Читаем Is That a Fish in Your Ear? полностью

The Nuremberg Trials of Nazi war criminals in 1945 was one of the most important courts of law in modern history and also an unprecedented event in the history of translation. The panel of judges and the prosecuting teams came from the four Allied powers—the United States, Great Britain, France, and the Soviet Union—speaking three different languages, and the defendants spoke a fourth language, German. Nothing like this had ever happened before. In courts located in a national jurisdiction, interpreters read consecutively, repeating in the language of the court what the foreign defendant has just said, and then repeating what the court says to the defendant (when the client is not being addressed directly, it may be done at low volume in a “whisper translation,” or chuchotage). Two-way oral translation of this normal kind obviously slows down the proceedings. But four-way translation? In twelve directions? Consecutive interpreting would have so lengthened the International Military Tribunal’s case that everyone might have lost the thread. For the Nuremberg Trials, something new was needed.

Technology for speeding up multilingual interaction already existed. The Filene-Finlay Speech Translator had been tried out a few times in the 1920s by the International Labour Organization in Geneva. Users of the system had a telephone in front of them, and when a delegate could not understand what was being said she picked up the handset, dialed in to the exchange, and heard the speech in a different language (only two—French and English—were involved at that time). The translators sat at the back listening to the speech and speaking their translation of it into a soundproof awning called a Hushaphone, connected directly to the telephone exchange. The original Speech Translator was also used in 1934 for Adolf Hitler’s address to a Nazi Party rally in Nuremberg for live broadcast on French radio.[151]
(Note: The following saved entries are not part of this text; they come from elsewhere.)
Estimates from a network trained on simulations for materials that may not exist (not calculations):

According to ML-HSE06, monoclinic Hf7SiO16 (space group Cm) has a clamped-ion dielectric permittivity ε(∞) of 4.0.
At the ML-r2SCAN and PBEsol+U level, tetragonal PdBMnO6 (space group P4_2nm) shows a clamped-ion dielectric permittivity ε(∞) of 16.
At the ML-r2SCAN and r2SCAN+rVV10 level, tetragonal Tl6SeCl4 (space group P4/mnc) shows a clamped-ion dielectric permittivity ε(∞) of 6.2.
At the ML-HSE06 level, orthorhombic SrMgF4 (space group Cmcm) shows a clamped-ion dielectric permittivity ε(∞) of 2.0.
According to ML-HSE06, trigonal AgBeAlO3 (space group P3m1) has a clamped-ion dielectric permittivity ε(∞) of 4.3.
According to ML-r2SCAN, orthorhombic Fr3HfFeSe3S2 (space group Pmmm) has a high-frequency dielectric constant ε∞ (r2SCAN) of 5.0.
According to ML-HSE06, on the structure from r2SCAN+rVV10, cubic GeSe (space group P2_13) has an ion-clamped dielectric constant from the HSE06 hybrid functional of 12.
According to ML-r2SCAN, rhombohedral PrGaO3 (space group R-3c) has a clamped-ion dielectric permittivity ε(∞) of 4.5.
At the ML-HSE06 level, monoclinic Li2Ta4O11 (space group C2/m) shows a clamped-ion dielectric permittivity ε(∞) of 4.1.
According to ML-r2SCAN and r2SCAN+rVV10, Y3SbS6 (space group Cmc21) has a clamped-ion dielectric permittivity ε(∞) of 7.6.
At the ML-r2SCAN level, orthorhombic Cs8AuTl3In5Si3 (space group Pmna) shows a high-frequency dielectric constant ε∞ (r2SCAN) of 9.
At the ML-r2SCAN level, tetragonal MgZnSi2As4 (space group I-4) shows a clamped-ion dielectric permittivity ε(∞) of 10.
Compound	Symmetry	System	Method	Remark	Result
melt-quenched amorphous SnO₂-In₂O₃-SiO₂ (molar ratio 72.6:19:8.3)	-	-	ML-r²SCAN+rVV10	a learned potential made the glass	Young's modulus 117 GPa
monoclinic Si₂₄O₄₇	P2	point defect N_Si	ML-r²SCAN+rVV10 with HSE06 band edges	further charges may be stable	(0/−1) charge transition level above the VBM 2.84 eV
MnPdO4	Cmmm	-	ML-r²SCANh	-	predicted E_gap 0.79 eV
Ti₅Sn₃/diamond(100)	-	-	ML-r²SCAN with HSE06 band edges	this method failed a lab check	n-SBH 3.78 eV
interface between ErAlO₃ and GaN	-	-	ML-r²SCAN with hybrid band edges	a learned potential made the glass; this method failed a lab check; 4f levels left out	Ec(insulator) - Ec(semiconductor) 1.92 eV
face-centered cubic Au	-	Y at infinite dilution	ML-r²SCAN	-	solution energy E_sol (elemental solute reference) -2.72 eV
MnNi2SnSb4	P-3m1	-	ML-r²SCAN	-	resistivity ρ at 300 K 24.4 μΩ·cm
melt-quenched amorphous Te₅₉Ge₂₄Sn₁₇	-	-	ML-r²SCAN+rVV10	a learned potential made the glass	mass density 5.72 g/cm³
Y4Pt3N	Pm	(21-1) surface	ML-r²SCAN	-	surface formation energy 1.21 J m⁻²
interface between Ti₀.₆Y₀.₄O₁.₈ and single-layer MoS₂	-	-	ML-r²SCAN with hybrid band edges	a learned potential made the glass; this method failed a lab check	Ec(insulator) - Ec(semiconductor) 1.61 eV
monoclinic Hf₂TiAl₆Te₁₅	C2/m	-	ML-r²SCAN+rVV10	-	shear modulus G 14.4 GPa
cubic FeBiTe	F-43m	-	ML-r²SCAN	-	incompressibility 53 GPa
interface between Hf₀.₆Zr₀.₄O₂ and GaN	-	-	ML-r²SCAN with hybrid band edges	a learned potential made the glass; this method failed a lab check	Ec(insulator) - Ec(semiconductor) 1.61 eV
amorphous Sr50Bi28Zr22 oxide	-	-	ML-r²SCAN with HSE06's shift	a learned potential made the glass; this method failed a lab check	predicted Tauc optical gap 3.57 eV
cubic Li₂Te	Fm-3m	-	ML-r²SCAN	-	electronic dielectric constant 4.56
HfO₂ with a Re₃Os overlayer	-	-	ML-r²SCAN	a learned potential made the glass	work per unit area to separate the interface without relaxation 2.58 J m⁻²
Ru/ZnS(110)	-	-	ML-r²SCAN	-	interfacial energy γ 1.87 J m⁻²
hexagonal ZnCl₂	P6₃mc	-	ML-HSE	-	predicted E_gap 5.51 eV
Lu3Ni2Ga9	Immm	-	ML-r²SCAN	-	incompressibility 101 GPa
P-421m BaSe3(101) on F-43m TiNiSn(100), fit 2	-	-	ML-r²SCAN+rVV10	this method failed a lab check	work of interfacial separation 2.17 J m⁻²
CuInS₂(101) (I-42d) on top of CaZrO₃(100) (Pnma)	-	-	ML-r²SCAN+rVV10	this method failed a lab check	work of interfacial separation 0.99 J m⁻²
triclinic Sc₂S₃	P-1	point defect Ni_Sc, growth conditions giving the lowest defect formation energy	ML-r²SCAN with HSE06 band edges	further charges may be stable	defect formation energy at mid-gap 1.02 eV
CaPdTeO6	P-31c	-	ML-HSE	-	electronic dielectric constant 4.28
Cmcm FeAl6(100) on Fm-3m K2O(110)	-	-	ML-r²SCAN+rVV10 with HSE06 band edges	this method failed a lab check	n-SBH 0.35 eV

Approximate values from a learned model for possibly hypothetical materials

Q: What does ML-r²SCAN give for Si in dilute solid solution in Sn (I4_1/amd)?
A: The enthalpy of solution from the pure element is 0.95 eV.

{"compound": "monoclinic barium hafnium niobium oxide (Ba2Hf3Nb4O18)", "space_group": "P21/c", "method": "ML-r²SCAN", "shear modulus of elasticity [GPa]": 52}
{"compound": "Mg4Nb2O9", "space_group": "P-3c1", "method": "ML-r²SCAN", "shear modulus of elasticity [GPa]": 82}
{"compound": "GaTi(H2S)ICl5·H2O", "space_group": "P1", "method": "ML-r²SCAN", "shear modulus of elasticity [GPa]": 4.21}
{"compound": "monoclinic barium copper nickel fluoride (BaCuNiF7)", "space_group": "C2", "method": "ML-r2SCAN+U+rVV10", "shear modulus of elasticity [GPa]": 33.7}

| formula | functional | remark | predicted optical gap E_opt from Tauc extrapolation [eV] |
|---|---|---|---|
| barium-germanium-arsenic glass (36 at.% Ba, 35 at.% Ge and 29 at.% As) | ML-r2SCAN with HSE06's shift | a learned potential made the glass; this method failed a lab check | 1.48 |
Estimates, from a fitted model

Columns: ML-estimated cell parameter c [angstroms]; ML-estimated average atomic volume [Å³]
hexagonal Au1 Fe1 P1 (P6̄2m): 5.45 14.19
trigonal Al1 Na1 O8 W2 (P3̄m1): 6.71 13.83
tetragonal Pd8 S1 Y2 (P4/mmm): 9.49 16.40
Predictions of a model fitted to DFT for possibly hypothetical materials:

## Ba2SbSnSe5 (space group Cmc2_1)
ML-r²SCAN+rVV10 results
cohesive energy including spin-orbit coupling: 3.91 eV/atom

## Y2ZnIn (space group P21/m)
ML-r²SCAN results
single-crystal elastic constant C11: 106 GPa

## MnPdSb6 (space group Pn-3)
ML-r²SCAN+rVV10 results
theoretical density: 7.21 g/cm3

## Ti4ZnSiC2 (space group P-6m2)
ML-r²SCAN results
unscreened Drude plasma energy: 3.63 eV

## SrNi2Sn (space group R-3m)
ML-r²SCAN results
reflectivity at 633 nm: 47.8 %

## Sr2TeSe (space group P4/mmm)
ML-r²SCAN+rVV10 results
formation energy with SOC: -2.18 eV/atom

## CaAgPO4 (space group Cmcm)
ML-r²SCAN results
dE_g/dP: 18 meV/GPa

## EuHg4P12Bi (space group P-6)
ML-r²SCAN+rVV10 results
total density of states (TDOS) at E_F: 0.164 per eV per atom

## Ruddlesden–Popper KLaTiO4
ML-r²SCAN results
band center of the strongest IR absorption: 277 cm^-1

## MgHf2N (space group R3m)
ML-r²SCAN results
reflectivity at 633 nm: 50.9 %

## Cu16ZnGa6TiB8S32 (space group P-4)
ML-r²SCANh results
estimated band gap including spin-orbit coupling: 1.79 eV

## La4Bi3S (space group Cmmm)
ML-r²SCAN+rVV10 results
imaginary part of the interband dielectric function at 3 eV: 10.9

## BaAl4Se7 (space group Pc)
ML-r²SCAN+rVV10 shifted to the HSE06 gap results
Abbe coefficient: 17.0

## Pd3Pt2Al4 (space group C2/m)
ML-r²SCAN results
visible light transmission (VLT) through a 10 nm film: 42.3 %

## La2Ce4O11(100) surface (space group C2/m)
ML-r²SCAN results
estimated surface gap: 2.16 eV

## C15H10BrClO3S (space group P-1)
ML-r²SCAN+rVV10 shifted to the HSE06 gap results
photon energy hν at the 1 per micron onset of direct absorption: 4.28 eV

## NaMnSb (space group P4/nmm)
ML-r²SCAN shifted to the HSE06 gap results
index of refraction along c at a wavelength of 589 nm: 3.58

## Ti3O3N2 (space group R-3)
ML-r²SCAN results
electron DOS effective mass: 3.7 mₑ

## Hf2(CN2)N2 (space group P-3m1)
ML-r²SCAN shifted to the HSE06 gap results
Abbe coefficient: 22.7

## K3Rb2B24AtH24 (space group P-1)
ML-r²SCAN shifted to the HSE06 gap + spin-orbit coupling results
zero-frequency electronic refractive index: 1.75

## Cs2RbLuTl6Cl18 (space group Pm)
ML-HSE06 results
estimated direct band gap: 2.43 eV

## Cs2KLiIn4I8 (space group C2)
ML-r²SCAN+rVV10 shifted to the HSE06 gap results
photon energy hν at the 1 per micron onset of direct absorption: 2.81 eV

## LiZn2Cd2GaHg4Br20 (space group Fmmm)
ML-r²SCAN shifted to the HSE06 gap + spin-orbit coupling results
zero-frequency electronic refractive index: 2.05

## LaSiPdGe2 (space group I-4m2)
ML-r²SCAN results
average volume per atom: 19.5 Å^3/atom

## ZnInGaO4 (space group R3m), H at the O position (HO), at the allowed chemical potentials that minimize its formation energy
ML-r²SCAN with HSE06 band edges results
remark: further charges may be stable
formation energy in the +1 charge state with the Fermi level at the valence band maximum: -1.57 eV

## Ta2GeV12S24 (space group Imm2)
ML-r²SCAN results
E: 117 GPa

## PbV2O6 (space group C2/c)
ML-r²SCAN results
electron polaron binding energy: 263 meV

## Mg3Mo2N6 (space group Imm2)
ML-r²SCAN results
maximum shear piezoelectric charge constant: 40 pC/N

## Ba2Rh3O9 (space group I23), neutral Rh vacancy defect (VRh), Rh-rich growth conditions
ML-r²SCAN results
ΔM_tot: 2.22 Bohr magnetons

## Zr6PtGa (space group P4/mmm)
ML-r²SCAN results
estimated band gap including spin-orbit coupling: 0.00 eV

## RbSrF3 (space group Pnma)
ML-HSE06 results
average volume per atom: 21.5 Å^3/atom

## Ba4Mg3Sn2 (space group C2/m)
ML-r²SCAN results
transverse wave speed c_T: 1.86 km/s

{"formula": "bilayer HfNBr", "xc": "ML-r2SCAN+rVV10", "remark": "this method failed a lab check", "ideal work of separation [J m-2]": 0.254}
{"formula": "VSi2Br2 homobilayer", "xc": "ML-r2SCAN+rVV10", "remark": "this method failed a lab check", "ideal work of separation [J m-2]": 0.253}
{"formula": "As2O3 homobilayer", "xc": "ML-r2SCAN+rVV10", "remark": "this method failed a lab check", "ideal work of separation [J m-2]": 0.285}
{"formula": "bilayer CuSe2I", "xc": "ML-r2SCAN+rVV10", "remark": "this method failed a lab check", "ideal work of separation [J m-2]": 0.277}
{"formula": "GaI homobilayer", "xc": "ML-r2SCAN+rVV10", "remark": "this method failed a lab check", "ideal work of separation [J m-2]": 0.218}
{"formula": "Nb2PdTe6 homobilayer", "xc": "ML-r2SCAN+rVV10", "remark": "this method failed a lab check", "ideal work of separation [J m-2]": 0.360}
{"formula": "SnP homobilayer", "xc": "ML-r2SCAN+rVV10", "remark": "this method failed a lab check", "ideal work of separation [J m-2]": 0.364}
{"formula": "bilayer SrTeO3", "xc": "ML-r2SCAN+rVV10", "remark": "this method failed a lab check", "ideal work of separation [J m-2]": 0.360}
{"formula": "MoCu2Se4 homobilayer", "xc": "ML-r2SCAN+rVV10", "remark": "this method failed a lab check", "ideal work of separation [J m-2]": 0.316}
{"formula": "CdSeO3(H2O) homobilayer", "xc": "ML-r2SCAN+rVV10", "remark": "this method failed a lab check", "ideal work of separation [J m-2]": 0.256}
{"formula": "PdTe homobilayer", "xc": "ML-r2SCAN+rVV10", "remark": "this method failed a lab check", "ideal work of separation [J m-2]": 0.761}
{"formula": "bilayer ZrSeS", "xc": "ML-r2SCAN+rVV10", "remark": "this method failed a lab check", "ideal work of separation [J m-2]": 0.278}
Estimates, from a fitted model

Columns: ML-estimated energy gap [electron volts]; ML-estimated Debye temperature [K]
TeCl3: 2.83 144
N2TeSeSCo2: 1.06 318
rhombohedral Al0.2CrFe0.8Bi2O6 (R3c, #161): 2.18 336
LaI2.97Ag0.03: 3.30 141
InP0.87Sb0.13: 1.04 280
Ca6Zr0.96Si0.04O8: 5.74 586
Li0.4AsSe4Au2.6: 0.97 144
orthorhombic Br0.25Cl0.75FeS (Pnnm, #58): 1.65 243
FePO3: 3.26 490
Mg2SnSe4: 1.77 243
BiPdOF2 (Cmcm): 1.30 242
FeSbSe3: 0.61 191
Sr3Li0.15Na0.85RuO6: 1.35 401
monoclinic gadolinium chromium sulfide GdCr2S2 (P2_1/m, #11): 0.44 316
Cs0.4Rb0.6SbS2O8: 4.56 251
In0.8B0.2P: 1.50 329
Sr2ZnSe3: 2.80 240
strontium cadmium tin selenide SrCdSnSe4: 2.08 188
strontium calcium magnesium silicide Sr0.5Ca0.5MgSi: 0.72 414
Ti0.95Hf0.05IrSb: 1.89 299
Al0.95Ga0.05As0.23Sb0.77: 1.50 307
potassium sodium zirconium sulfide KNaZrS3: 2.60 267
rubidium rhodium chloride Rb2RhCl5: 1.99 168
CsCuIS3: 1.83 157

Estimates, from a fitted model

Columns: ML-estimated Debye temperature [K]; ML-estimated coefficient of thermal expansion [10⁻⁶/K]; ML-estimated thermal conductivity [W/(m K)]; ML-estimated formation energy [eV/atom]; ML-estimated volume per atom V₀ [Å³]
WZn2O4 (space group P1, No. 1) | 360, 8.3, 3.64, -1.89, 12.02
Ru2Y | 263, 9.0, 13.8, -0.26, 17.71
Ti3Li2B | 417, 13.1, 17.1, -0.25, 16.02
Os3LuSi2 | 323, 7.3, 9.9, -0.54, 15.28
Mo4Al3Y2C3 | 462, 8.2, 20.6, -0.45, 14.88
MgW2 | 326, 7.2, 29.2, 0.15, 17.12
Co2Tm2Se7 | 240, 12.6, 1.73, -1.08, 20.8
CsCSO | 142, 29.3, 0.93, -1.16, 24.9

According to ML-r2SCAN, an isolated Al impurity in fcc Mg has a solution energy E_sol (elemental solute reference) of -0.1 eV.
Estimates, from a fitted model

Columns: ML-estimated formation enthalpy [eV per atom]; ML-estimated Young's modulus [GPa]; ML-estimated bulk modulus B [GPa]; ML-estimated Debye temperature [K]
In0.12Cu0.464Sn0.3Pt0.116 | -0.20 110 104 247
YbSi2 (ytterbium disilicide) | -0.55 130 84 355
Rb6CeSi2O9 | -2.69 58 50.1 281
NbAl1.81Mn0.19 | -0.39 220 150 480
FeBrO | -1.25 47 32.6 234
TaO2H | -2.02 180 132 407
Ce3In15Co2 | -0.36 90 69 214
ZrPt2Se4S2 | -0.79 60 42.7 210
K2Na3BS4 | -1.20 25 21.5 253
Ho5Tl3 | -0.48 69 60 170
KBr0.59Cl0.41 | -2.13 21 16.7 190
Rb0.8K0.2I | -1.71 14 11.4 111
SrWS4 | -1.14 38 36.7 208
LaP13 | -0.30 64 34.4 348
EuAg3 | -0.21 54 53 174
LiPCl6 | -1.06 18 12.0 205
Lu3FeGe2 | -0.75 140 96 267
Tb3Bi3SO12 | -2.43 110 104 310
AsNCl2 [Pnma, orthorhombic] | -0.29 14 9.9 156
SiIrCo2 | -0.38 240 274 352
H4BrO4F | -0.48 23 14.8 262
Al3Se4 | -1.14 51 37.4 258
V3H5O10 | -1.77 59 36.0 401
CrHg3I6 | -0.42 20 16.3 103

## InAlP2(110) contacted by ScNi
ML-r²SCAN results
γ_int: -0.9 J/m²

## Ga2AsP(001) contacted by PdGe
ML-r²SCAN results
γ_int: 0.9 J/m²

Q: What does ML-DFT-r2SCAN give for the orthorhombic Sr₅Sn₂ (011) surface (Cccm)?
A: The surface energy per unit area is 0.52 J/m2.

Task: estimate the ML-r2SCAN+rVV10 result for the (110) surface of Bi4Te4 (P21/c).
Answer: surface energy per unit area 0.30 J/m2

Properties predicted by machine learning for possibly hypothetical materials (not calculations).

ML-HSE06 with spin–orbit coupling gives In0.75Al0.25P/Al0.9375Ga0.0625As on Ge(110) (remark: this method failed a lab check) a ΔE_c (Al0.9375Ga0.0625As relative to In0.75Al0.25P) of 0.0 eV.

ML-DD-RSH-CAM gives a Si dopant on a B site in BaAl2O(BO3)2 in R32, rhombohedral (remark: further charges may be stable) a (0/-1) thermodynamic transition level above the valence band edge of 6.9 eV.

ML-r2SCAN with HSE06 band edges predicts that a VSi2/c-BN(001) Schottky contact (remark: this method failed a lab check) has a Schottky barrier height for electrons of 3.0 eV.

ML-r2SCAN+rVV10 gives Cs2CdSiSe4 in I-42m an E_f of -1.1 eV per atom.

ML-RPBE predicts that Y2Rh3Cu5(101) surface in Ibam, orthorhombic has a RPBE adsorption energy of H of -0.6 eV.

an ML model of the study of a defect (r2SCAN, against HSE06's band edges) gives an interstitial Cl atom in SrZnC2N4 in P2, monoclinic (remark: further charges may be stable) an energy of formation of the defect with the Fermi energy at the gap centre, in the growth limit that favours it of 2.7 eV.

ML-DFT (r2SCAN) gives Zr2YP in Cmcm, orthorhombic a Drude plasma energy ħΩ_p of 2.6 eV.

ML-r2SCAN+rVV10 gives monolayer TiS3 on TiN(100) a work of separation without relaxation of 1.1 J/m2.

A fitted model's guesses for known or invented materials (not calculations).

When the Cl_{O} defect in RbOH·H2O in Cmc21 (Δμ at the growth limit of lowest defect ΔHf) is calculated with ML-r²SCAN with HSE06 band edges (remark: further charges may be stable), the E_form (EF at midgap) is 1.19 eV.
We ran ML-r²SCAN+rVV10 on As1 Se4 Sr1 Tl1 in P21/m (T/K = 300) and found that its κL (isotopically pure) is 0.40 W m⁻¹ K⁻¹.
We ran ML-r2SCAN on SrMgGaGe2 in I-4m2 and found that its G-modulus is 21.3 GPa.
We ran ML-r2SCAN on the (001) facet of Ge1 S2 Sc4 Se1 in P2/m and found that its γ_surf is 1.06 J/m².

crystal & space group & case & functional & remark & result \\
\hline
Rb2SnCl6(111)/BaSiF6(11-20) & - & - & ML-r²SCAN+rVV10 & this method failed a lab check & work of separation 0.29 J/m² \\
(31-5)-oriented CuRh2Mg8 surface & C2/m & - & ML-r2SCAN meta-GGA & - & surface energy 1.00 J/m2 \\
BO2 & I-42d & at T = 300 K & ML-r2SCAN meta-GGA & - & isotopically pure lattice thermal conductivity 84 W/(m K) \\
Fe2Pu3Cs2Fr6Br26 & Fm-3m & - & ML-r²SCAN+U+rVV10 & - & estimated band gap 1.03 eV \\
V2In2O7 & Cm & - & ML-r²SCAN+U and HSE06 & - & electronic permittivity 5.28 \\
Ti6Al7Ga6Ni5 & Pmmm & - & ML-r2SCAN meta-GGA & - & plasma frequency 2.18 eV \\
(101)-oriented Au4CsTe3 surface & P4/mmm & - & ML-r2SCAN meta-GGA & - & work function 4.15 eV \\
GaAs0.3125P0.6875/GaAs on Ge0.90625Sn0.09375(001) & - & - & ML-HSE06 + spin-orbit coupling & this method failed a lab check & electron barrier from the first layer into the second -0.14 eV \\
WS2 & P63/mmc & tungsten-site lanthanum & ML-DD-RSH-CAM & further charges may be stable & transition level above valence band (0/-1) 0.28 eV \\
HfLaF7 & P21/c & at T = 300 K & ML-r2SCAN meta-GGA & - & isotopically pure lattice thermal conductivity 1.19 W/(m K) \\
1L InSe on a Bi(01-12) electrode & - & - & ML-r²SCAN+rVV10 & - & unrelaxed work of separation 0.29 J/m² \\
AlV2S4 & P-1 & at T = 300 K & ML-r²SCAN+rVV10 & - & isotopically pure lattice thermal conductivity 8.0 W/(m K) \\
Ga2ZnSr4 & I4/mmm & - & ML-r2SCAN meta-GGA & - & plasma frequency 2.81 eV \\
(111)-oriented Cd3NaO4 surface & Cmmm & - & ML-r2SCAN meta-GGA & - & surface energy 0.78 J/m2 \\
amorphous gallium-tellurium-sulfur (58 at.% Ga, 21 at.% Te and 21 at.% S) & - & - & ML-r2SCAN meta-GGA & a learned potential made the glass & static dielectric constant 17.3 \\
(102)-oriented Li2SO4·H2O surface & P21 & from the bulk band edges & ML-r2SCAN meta-GGA & - & ionization energy 7.38 eV \\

Output of a DFT surrogate for possibly hypothetical materials.

Task: estimate the ML-r²SCAN+rVV10 with HSE06 band edges result for Cmce Ba5Sb4(100) on I-4 Cu2NiSnS4(001).
Answer: VBM of Ba$_{5}$Sb$_{4}$ relative to Cu$_{2}$NiSnS$_{4}$ 0.45 eV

| formula | symmetry | method | result |
|---|---|---|---|
| K2 Na1 O4 Pa1 | P2/m | ML-r2SCAN, quasi-harmonic to first order | mean linear thermal expansion coefficient at room temperature from r2SCAN 18.2 10⁻⁶/K |
| Cr2 V6 W1 | P-1 | ML-r2SCAN, quasi-harmonic to first order | mean linear thermal expansion coefficient at room temperature from r2SCAN 8.1 10⁻⁶/K |
| Cr9 Ge1 O22 Rb4 Ru3 | P-1 | ML-r2SCAN, quasi-harmonic to first order | mean linear thermal expansion coefficient at room temperature from r2SCAN 7.4 10⁻⁶/K |
| Fe4 Ir1 Si1 Ta2 | P4/mmm | ML-r2SCAN+rVV10, quasi-harmonic to first order | mean linear thermal expansion coefficient at room temperature from r2SCAN 6.9 10⁻⁶/K |
| Al6 K9 Mg1 Na1 Sb10 | Pm | ML-r2SCAN+rVV10, quasi-harmonic to first order | mean linear thermal expansion coefficient at room temperature from r2SCAN 19.0 10⁻⁶/K |
| C1 Nb1 Se2 V1 | P3m1 | ML-r²SCAN | αV/3 at room temperature 9.6 10⁻⁶/K |
| V3InN | Pm-3m | ML-r²SCAN | αV/3 at room temperature 8.5 10⁻⁶/K |
| K2HfReO6 | R-3m | ML-r²SCAN | αV/3 at room temperature 9.9 10⁻⁶/K |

ReMgCa2N4 (space group Pmn21, #31), Mg vacancy defect (VMg), in the growth that favours it most by ML-r²SCAN with HSE06 band edges (remark: further charges may be stable) → defect formation energy at mid-gap 1.86 eV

compound & space group & case & theory & result \\
\hline
CaLaSb & I4/mmm & - & ML-r2SCAN meta-GGA & formation energy -1.1 eV atom⁻¹ \\
TiCaO3 & P4mm & neutral Va_{O}, at the O-rich extreme & ML-r2SCAN meta-GGA & E_f 5.1 eV \\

Estimates from a network trained on simulations for possibly hypothetical materials (not simulated directly).

ML-rVV10 gives the (0001) surface of TaWSe₄ (#164) an E_vac − E_F of 5.16 eV.
ML-DFT-r2SCAN predicts that Sc₄TaC₉ (#229) has a shear modulus of 119 GPa.
ML-DFT-r2SCAN predicts that La₅Y₅Al₈Pd₂ (#47) has an ω_p of 2.15 eV.
ML-r2SCAN+rVV10 with HSE06 band edges predicts that a TiTe₂(0001) [P3̄m1]/HfSiO₄(100) [I4₁/amd] stack (remark: this method failed a lab check) has an n-type SBH of 3.30 eV.
ML-r2SCAN+U predicts that the (001) surface of CuAuO2 (P21/c) (from the bulk band edges) has an IP of 5.76 eV.
ML-r2SCAN+rVV10 predicts that the IrO₂(110)–1L Bi₂Se₃ interface has an energy per unit area to separate the interface into unrelaxed slabs of 1.09 J m⁻².
ML-r2SCAN+rVV10 gives C6H4O2Zn3 (Cc) a hole mass of 3.5 mₑ.
ML-PBE0 gives Sr₂Hf₇O₁₆ (#148) an ε_∞ of 3.97.
ML-HSE06 + spin-orbit coupling predicts that the In₀.₁₈₇₅Al₀.₃₁₂₅Ga₀.₅As₀.₃₇₅P₀.₆₂₅–GaAs heterointerface, pseudomorphic on GaAs(110) (remark: this method failed a lab check) has a conduction-band edge of GaAs above that of In₀.₁₈₇₅Al₀.₃₁₂₅Ga₀.₅As₀.₃₇₅P₀.₆₂₅ of -0.29 eV.
ML-DFT-r2SCAN gives CuIn5S8 (P4122) a shear modulus of 29.3 GPa.
ML-DFT-r2SCAN gives SiGe(110) covered by Pd an interfacial energy of -3.67 J m⁻².
ML-r2SCAN+rVV10 predicts that glassy W-B-O (cation ratio W:B = 69:31) (remark: a learned potential made the glass) has an E of 36.6 GPa.
ML-DFT-r2SCAN gives the (2 0 1) surface of ScCoGa (#58) a γ_surf of 1.63 J m⁻².
ML-r2SCAN0 gives BaCaO₂ (#123) a static k value of 42.5.
ML-DFT-r2SCAN predicts that La in dilute solid solution in fcc Ag has an E_sol relative to the pure solute element of 0.04 eV.
ML-DFT-r2SCAN gives HfZnGa₂ (#131) an E_form of -0.38 eV per atom.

The Speech Translator was designed and promoted not for rapid two-way interaction in multiple languages but for speeches read aloud from prepared written text—what Germans call gesprochene Sprechsprache, “spoken speech language,” the standard genre of politicians and public figures the world over. The Filene-Finlay device was acquired by IBM in the 1930s, and the company offered a complete set of partly secondhand but much enhanced and extended equipment for free to the International Military Tribunal in Nuremberg. This act of generosity was to prove an epochal event in the way in which we now conceive the possibility of international communication.

Members of the court, including the defendants, were equipped with headphones and microphones, from which wires trailed over the courtroom floor to the exchange. Wires ran from the exchange to four separate translation teams in different compartments. That made for a lot of complicated wiring, but the real magic was what happened in the interpreters’ booths.

Members of the court had switch dials to select which language channel they wished to listen to. The output was produced by four teams of three interpreters each. The English team had a German interpreter, a Russian interpreter, and a French interpreter sitting side by side, listening on headphones, and repeating in English what was said in the other languages; the setup was the same in the three other booths. Altogether, thirty-six interpreters were recruited from among the three hundred language professionals hired by the court and the prosecution and defense teams to work at this brand-new and not obviously manageable task of instantaneous oral translation. Each of the twelve-strong teams worked eighty-five-minute shifts on two days out of three and was expected to rest in between. From the very start of the new profession, simultaneous interpreting was recognized as being one of the most exhausting things you can do with a human brain.